Packed with fascinating and inspirational tales of success, Amy Wilkinson's brilliant book explains the six essential skills required by entrepreneurs to achieve their dreams. Based on in-depth interviews with the founders of numerous global brands, from eBay to Spanx, from LinkedIn to PayPal, she shows just what they did and what set them apart. For the key to being a successful entrepreneur isn't necessarily about being 'first', it is about being the 'only' one, and devising a new formula where none previously existed. Above all, these stories show how - if you follow the right steps - anyone can become a successful entrepreneur.
PUBLISHERS WEEKLY
In this ambitious but not totally satisfying debut, Wilkinson, senior fellow at Harvard's Center for Public Leadership, lists the necessary skills for innovators and entrepreneurs. Drawing on more than 200 interviews with leading entrepreneurs, she identifies six specific techniques: "find the gap," "drive for daylight," "fly the OODA (Observe, Orient, Decide, Act) loop," "fail wisely," "network minds," and "gift small goods." She also draws a portrait of creators as tirelessly working, networking, and sharing.
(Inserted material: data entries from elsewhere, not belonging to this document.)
ML estimates for known or invented materials

Formula, Space group, Case, Theory, Defect formation enthalpy ΔH_f [eV]
Na2USiO6, I41/acd, "neutral Si vacancy, Si-rich", ML-r²SCAN, 12.7
Ag₆PtO₄(SO₄), I4₁/amd, "neutral V_Ag defect, Ag-rich limit", ML-r²SCAN, 0.6
gamma-lithium thiophosphate, -, "neutral V_Li defect, Li-rich limit", ML-r²SCAN, 4.0
PdSbS, P2₁3, "neutral V_Sb defect, Sb-rich limit", ML-r²SCAN, 1.9
Be₂Ge₂AsP₃, Imm2, "neutral V_Ge defect, Ge-rich limit", ML-r2SCAN+rVV10, 2.6
C₁₅H₁₆N₂O₅, P2₁, "neutral V_O defect, O-rich limit", ML-r²SCAN, 1.4
Ba₂YLi₅S₆, C2/m, "neutral V_S defect, S-rich limit", ML-r²SCAN, 5.0
Cr₂TiN₂, Immm, "neutral V_N defect, N-rich limit", ML-r²SCAN, 2.8
Ge₃Zr, Pmmn, "neutral V_Zr defect, Zr-rich limit", ML-r²SCAN, 3.4
MgAl₂GeH₄, Pmn2₁, "neutral V_H defect, H-rich limit", ML-r²SCAN, 1.2
NaSr4AgAs2Se2, Pmmn, "neutral Se vacancy, Se-rich", ML-HSE, 4.9
Sc7Ga2P2, Imm2, "neutral Ga vacancy, Ga-rich", ML-r²SCAN, 2.7
In₃GaSe₄, P3m1, "neutral V_In defect, In-rich limit", ML-r2SCAN+rVV10, 2.1
Ti4GeC, P4/mmm, "neutral Ti vacancy, Ti-rich", ML-r²SCAN, 2.5
SrBi2SiO6, P21/c, "neutral O vacancy, O-rich", ML-r2SCAN+U, 3.9
ZrAs2O7, C2, "neutral O vacancy, O-rich", ML-r²SCAN, 2.2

The entrepreneurs depicted here ultimately triumph, but they also fail, at least at first, and in small, calculated ways. Their trick: staying optimistic while rigorously analyzing each mistake. "I've not failed, I've just found 10,000 ways that won't work," Thomas Edison is reported to have said. Elsewhere, Wilkinson quotes an unflappable Elon Musk on starting Telsa Motors: "It feels like chewing glass and staring into the abyss." Wilkinson clarifies that the "skills aren't a monopoly of a special category of person," but are attainable for people willing to commit themselves. Still, despite the book's impressive array of case studies, it may leave readers feeling that, while the average innovator undoubtedly possesses all the skills enumerated here, there's a lot more to world-changing innovation.